Added 2025-02-16: This privacy risk can be mitigated if the app to read the QR code does not send any personal identifier with the request to obtain the data associated with food information identifier (FII) in the URL. Perhaps the app should be certified to guarantee this. We assume the server hosting the food identifier database serves the requested information directly, i.e. no redirect to the actual food producer takes place. The analysis then only depends on how you are connected to the internet and how you obtained your IP address.
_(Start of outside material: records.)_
crystal  space group  system  functional  remark  result
TaWC2  P4/mmm  +2.4% biaxial strain in the (100) plane  GGA-PBE  doubtful  elastic strain energy 22.51 meV/atom
Ge15Si  P3m1  +1.2% biaxial strain in the (0001) plane  PET-OMAD-S (machine-learned potential)  -  elastic strain energy 2.893 meV/atom; average in-plane normal stress (+ tensile, − compressive) 1.657 GPa
PtPdSe2S2  -  sheet, +0.5% uniaxial strain along a shortest lattice vector  GGA-PBE  -  elastic strain energy 0.135 meV/atom; σ2D (uniaxial, tensile positive) 0.262 N/m
Ag2 Cd1 Sn1  P3m1  (10-10)-plane biaxial strain: +3%, cell clamped out of plane  GGA-PBE  doubtful  elastic strain energy 11.25 meV/atom
S3 Se1 Ti1 W1  P3m1  ε_biax = +1.5% in the (0001) plane  PBE+D3(BJ)  -  elastic strain energy 5.648 meV/atom; average in-plane normal stress (+ tensile, − compressive) 3.338 GPa
W2MoO9  Cmmm  +2.25% shear strain between [010] and [100]  GGA-PBEsol  -  elastic strain energy 3.404 meV/atom; shear stress component 3.210 GPa
Al2PAs  R3m  +1.2% biaxial strain in the (0001) plane  WC  -  elastic strain energy 3.275 meV/atom; average in-plane normal stress (+ tensile, − compressive) 1.995 GPa
Ga6 N5 P1  P31m  ε_biax = +0.5% in the (0001) plane  MACE-MPA-0 (machine-learned potential)  -  elastic strain energy 0.519 meV/atom; average in-plane normal stress (+ tensile, − compressive) 1.250 GPa
Mg2Cd2Zn3O7  R3m  +2.4% biaxial strain in the (0001) plane  BLYP+D3  -  elastic strain energy 8.756 meV/atom; average in-plane normal stress (+ tensile, − compressive) 4.151 GPa
La2Zr2O7  Fd-3m  +4.5% uniaxial strain along [001], other dimensions held  PET-MAD-S 1.6 (machine-learned potential)  -  elastic strain energy 22.58 meV/atom; uniaxial normal stress (compression negative) 10.87 GPa
Au2 Ni1 O4  I41/a  (001)-plane biaxial strain: +1%, cell clamped out of plane  MACE-MPA-0 (machine-learned potential)  doubtful: it relaxed to a cell whose proportions differ from the given one's by over 8%  elastic strain energy 2.317 meV/atom; average in-plane normal stress (+ tensile, − compressive) 2.959 GPa
B2 N1 P1  P3m1  under uniaxial strain of +3% in the [0001] direction, other dimensions fixed  GGA-PBEsol  -  elastic strain energy 15.10 meV/atom; uniaxial normal stress (compression negative) 17.91 GPa
orthorhombic ZnSiN2  -  +2.25% shear deformation between [010] and [001]  SevenNet-0 (machine-learned potential)  -  elastic strain energy 1.708 meV/atom; shear stress component 2.291 GPa
Ga1 In1 N3 Sc1  Imm2  ε_biax = -1.2% in the (001) plane  GGA-PBEsol  -  elastic strain energy 2.126 meV/atom; average in-plane normal stress (+ tensile, − compressive) -2.030 GPa
tetragonal perovskite BaTiO3  -  +2.4% strain applied along the [001] axis  rigid-ion Morse (force field)  doubtful  elastic strain energy 2.860 meV/atom; uniaxial normal stress (compression negative) 2.899 GPa
ordered Zr0.25Hf0.75O2  C222  ε_biax = +1% in the (010) plane  GGA-PBEsol  -  elastic strain energy 2.351 meV/atom; average in-plane normal stress (+ tensile, − compressive) 2.870 GPa
WMoN2  R3  -1.2% biaxial strain in the (11-20) plane  MACE-MPA-0 (machine-learned potential)  -  elastic strain energy 7.686 meV/atom; average in-plane normal stress (+ tensile, − compressive) -10.45 GPa
Ag1 I1  Fm-3m  (001)-plane biaxial strain: +1.6%, cell clamped out of plane  PBE+D3  -  elastic strain energy 4.025 meV/atom; average in-plane normal stress (+ tensile, − compressive) 1.325 GPa
Ge7 Ni7 Pd1 Si1  Pm  ε_biax = -1.6% in the (001) plane  SevenNet-l3i5 (machine-learned potential)  -  elastic strain energy 2.809 meV/atom; average in-plane normal stress (+ tensile, − compressive) -2.036 GPa
Au1 Mg1 Pd6  P4/mmm  (110)-plane biaxial strain: +4.5%, cell clamped out of plane  PET-OMAD-S (machine-learned potential)  -  elastic strain energy 60.90 meV/atom; average in-plane normal stress (+ tensile, − compressive) 12.80 GPa
vacancy-ordered double perovskite Cs2PtCl6  Fm-3m  -0.75% biaxial strain in the (001) plane  CHGNet 0.3.0 (machine-learned potential)  -  elastic strain energy 0.159 meV/atom; average in-plane normal stress (+ tensile, − compressive) -0.109 GPa
C1 Ge5 Si2  P3m1  -3% strain applied along the [11-20] axis  DFT-LDA  -  elastic strain energy 8.234 meV/atom; uniaxial normal stress (compression negative) -4.758 GPa
Au1 Cu1 La2 Se4  Pma2  (001)-plane biaxial strain: -3.6%, cell clamped out of plane  MACE-MPA-0 (machine-learned potential)  -  elastic strain energy 23.30 meV/atom; average in-plane normal stress (+ tensile, − compressive) -4.467 GPa
Co1 Fe6 Pt1  P4/mmm  ε_biax = +2% in the (001) plane  EAM (force field)  -  elastic strain energy 6.313 meV/atom; average in-plane normal stress (+ tensile, − compressive) 4.384 GPa
Al2 As2 Ga1 P1  I-4m2  ε_biax = +3% in the (001) plane  PBE+D3(BJ)  -  elastic strain energy 13.35 meV/atom; average in-plane normal stress (+ tensile, − compressive) 3.147 GPa
ordered Ge0.25Si0.75O2  C2  ε_biax = -1.5% in the (001) plane  SevenNet-0+D3(BJ) (machine-learned potential)  -  elastic strain energy 1.238 meV/atom; average in-plane normal stress (+ tensile, − compressive) -0.964 GPa
ordered Hf0.25Ti0.75O2  C2/m  +2.4% shear deformation between [001] and [010]  CHGNet 0.3.0+D3(BJ) (machine-learned potential)  -  elastic strain energy 1.760 meV/atom; shear stress component 2.129 GPa
ordered In0.5Ga0.5As0.5Sb0.5  Pmm2  ε_biax = -2.4% in the (100) plane  PBE+D3  -  elastic strain energy 11.15 meV/atom; average in-plane normal stress (+ tensile, − compressive) -2.526 GPa
ordered Mo0.75W0.25S1.25Se0.75  P3m1  (0001)-plane biaxial strain: +1.6%, cell clamped out of plane  PBE+D3(BJ)  -  elastic strain energy 7.179 meV/atom; average in-plane normal stress (+ tensile, − compressive) 4.021 GPa
A15 Mo3Si  Pm-3n  -3% biaxial strain in the (110) plane, other dimensions held  GGA-PBE  -  elastic strain energy 52.64 meV/atom; average in-plane normal stress (+ tensile, − compressive) -20.30 GPa
Co1 Ni2 Ru1 Si8  Cmmm  ε_biax = +0.75% in the (001) plane  GFN1-xTB (tight binding)  -  elastic strain energy 0.666 meV/atom; average in-plane normal stress (+ tensile, − compressive) 0.915 GPa
bcc Fe  -  +1.2% strain applied along the [001] axis  PET-OMat-S (machine-learned potential)  -  elastic strain energy 0.726 meV/atom; uniaxial normal stress (compression negative) 1.717 GPa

If you use the local WiFi of the store, and this WiFi network can be accessed without logging in, this yields no personal data to the store or the server hosting the food identifier database (we assume an https connection of course):

• The store only sees encrypted data, your IP address, your MAC address and the (fixed, product independent) FII server IP address. At best the store can determine how many QR codes you scanned. Assuming your MAC address is randomised (which it normally is these days), and by assumption the IP address is not linked to your identity, the store cannot track you across visits.
• The FII server sees your IP address, which is randomly assigned by the store. This does allow it to collect per store shopping statistics, and perhaps even compare how many times an item was scanned versus how many times it was actually sold. (Although that might not be as easy as it sounds as most people will actually check the food label to begin with.)

You could also be connected to the Internet through your cellular network. In that case:

• Your mobile network provider sees encrypted data, your IP address and the FII server IP address. Your mobile ISP knows your identity and can use this collect some information about your shopping habits, namely when you shop, and how many items you scanned an item each time you shop.
• The FII server sees your mobile IP address. Assuming this IP address changes regularly, this will not allow the FII server to track your long term shopping habits, but will allow it to learn all items you scanned each time you shop. This is the more tricky case, it seems.